Hertha Feiner * 1896

Stammannstraße 27 (Hamburg-Nord, Winterhude)

1943 Auschwitz
Flucht den Tod im Zug nach Auschwitz


Hertha Feiner-Asmus, born 8 May 1896 in Hamburg, probable date of death 12 Mar. 1943 by suicide during the transport to Auschwitz

Hertha Feiner was the daughter of the well-known pedagogue Josef Feiner and the sister of Hermann Feiner (see Biographies: Hermann Feiner). She studied pedagogy and got her first job in 1923 at a boarding school in Bad Harzburg. She returned to Hamburg in 1924 and taught at various schools, including the new Meerwein Experimental School in the Jarrestadt district of Winterhude.

In 1924 she married the non-Jewish publisher Johannes Asmus. Their daughters Inge and Marion were born in 1925 and 1927. Inge was enrolled at the Meerweinstraße school in 1931. The marriage was not happy, and the couple divorced in 1933. The children remained with their mother.

Since she was of Jewish heritage, Hertha Feiner was released from service with the Hamburg school system in early April 1933. Her daughter Inge was also expelled from her school. Soon afterwards, Hertha was working as a substitute teacher at the Johnsallee Jewish School. Despite the difficult conditions, she tried to provide her daughters with a carefree childhood. In their presence she exuded courage and optimism.
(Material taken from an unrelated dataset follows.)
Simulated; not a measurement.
{"formula": "Ag3NbTe2S2", "space_group": "Cmm2", "property": "band gap", "method": {"name": "HSE06, without phonons or spin–orbit coupling, but for the values that name the coupling", "program": "dft", "known_error": "In our tests on nine compounds of Cu with an early transition metal, HSE06 was usually too wide, by 0.3 eV on average, and in two such oxides of Ag it was within 0.25."}, "notes": ["The change that spin–orbit coupling makes to the gap is from HSE06 made self-consistent with it.", "Coordinates of k are in the reciprocal axes of the conventional cell."], "structure": {"cell": {"a": 8.4, "b": 9.036, "c": 6.126}, "sites": [["Ag", "2a", 0, 0, 0], ["Ag", "4c", 0.25, 0.25, 0.4954], ["Nb", "2a", 0, 0, 0.4981], ["Te", "4d", 0.267, 0, 0.7504], ["S", "4e", 0, 0.2091, 0.2779]], "relaxed_in": "r²SCAN+rVV10", "starting_structure": "a calculated one from the Open Quantum Materials Database"}, "values": {"band_gap_eV": 1.74, "gap_type": "indirect", "valence_top_at": "zone-boundary point k = (0, 1, 0.5)", "conduction_bottom_at": "zone-boundary point k = (0, 0, 0.5)", "least_direct_gap_eV": 2.2, "least_direct_gap_at": "zone-boundary point k = (0, 1, 0.5)", "band_gap_with_spin_orbit_eV": 1.66, "least_direct_gap_with_spin_orbit_eV": 2.11}, "ground_state": {"method": "r²SCAN+rVV10", "program": "dft", "energy_above_hull_meV_per_atom": 137, "band_gap_eV": 1.23, "band_gap_with_spin_orbit_eV": 1.17, "magnetic_order": "none"}, "run_times": {"this_property": ["HSE06 single point with band energies, 2 runs (8 atoms): 16 s (3×3×3 k-mesh, bands at 2 k-points) and 33 s (105 k-points, bands at 7 k-points) on 16 vCPUs (AMD EPYC).", "HSE06+SOC single point with band energies (8 atoms, 3×3×3 k-mesh, bands at 2 k-points): 78 s on 16 vCPUs (AMD EPYC).", "Together these used 34 vCPU-minutes."]}}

In April 1935 she was offered a job at a Jewish school in Berlin, and she and her children moved there. She was at the Jüdische Waldschule in Grunewald until mid-1938, then transferred to a school near the Jewish community center on Fasanenstraße. She continued to try to lead a normal life with her daughters, and to shelter them from the growing Nazi persecution. The November Pogrom in 1938, however, prompted her to find a way to get her children out of the country. With the help of the children’s father, the girls were enrolled at a boarding school in Switzerland in early 1939. They visited their mother in Berlin in the summer of 1939, but after that they were only able to stay in contact through letters and an occasional telephone call. Hertha nevertheless remained actively interested in her daughters’ welfare. She was concerned about how they were doing at school, and tried to give them help and advice whenever she could.
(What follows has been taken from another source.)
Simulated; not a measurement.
{"formula": "CeVSbO6", "space_group": "P-31c", "property": "Bader charges", "method": {"name": "r²SCAN+U (U = 1 eV on V), with Bader's analysis of the density", "program": "our DFT code", "known_error": "In our tests on over 100 crystals, our DFT code's and VASP's mean charges of an element differed by 0.01 e in the median, and by about 0.3 e at most, in perchlorates, where our DFT code's match a calculation with all the electrons."}, "notes": ["A Bader charge is not an oxidation state: in a salt it's usually smaller, and in an alloy it also counts how the atoms share the space.", "Our own script averages the atoms' charges, and gives any maximum of the density on a bond between two like atoms of a non-metal or metalloid to those atoms.", "The values leave out spin–orbit coupling.", "The remaining notes are on the crystal's structure and ground state.", "r²SCAN leaves the 4f electron of trivalent Ce at the Fermi level, which can make an insulator a metal. A partly filled 4f shell has several states in r²SCAN, and a calculation can end in one that is up to 0.1 eV per atom above the lowest.", "In our tests on oxides, the gap in r²SCAN with a U missed measured ones by 0.5 eV on average, and was about as often too wide as too narrow.", "r²SCAN+U can choose the wrong magnetic order, or give one to a crystal that really has none."], "values": {"mean_charges_e": {"Ce": 2.48, "V": 2.04, "Sb": 3.05, "O": -1.26}, "mean_basin_volumes_Å3": {"Ce": 16.4, "V": 7.5, "Sb": 8.9, "O": 13.6}}, "structure": {"cell": {"a": 5.198, "c": 9.797}, "sites": [["Ce", "2b", 0, 0, 0], ["V", "2c", "1/3", "2/3", 0.25], ["Sb", "2d", "2/3", "1/3", 0.25], ["O", "12i", 0.0017, 0.3578, 0.6397]], "relaxed_in": "r²SCAN+U (U = 1 eV on V)", "starting_structure": "a calculated one from the Alexandria database"}, "ground_state": {"method": "r²SCAN+U", "program": "our DFT code", "energy_above_hull_meV_per_atom": 64, "magnetic_order": "ferromagnetic"}, "run_times": {"this_property": ["Our DFT code, r²SCAN+U single point with Bader charges (18 atoms, 192 k-points, spin-polarised): 51 s on 16 vCPUs (Intel Xeon)."]}}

Hertha Feiner’s living conditions in Berlin became more and more difficult, especially after the war broke out in 1939. Jews were subject to a curfew, and they were only allowed to shop in certain stores. The Jewish Community was not always able to pay her small salary on time, so she took boarders into her apartment. Still, she enjoyed the "privilege” of being able to keep her own apartment, since her "half-Jewish” children were still considered part of her household. In the spring of 1940 she began planning her emigration to the US, but she was unable to leave Germany before the ban on emigration was issued in October 1941.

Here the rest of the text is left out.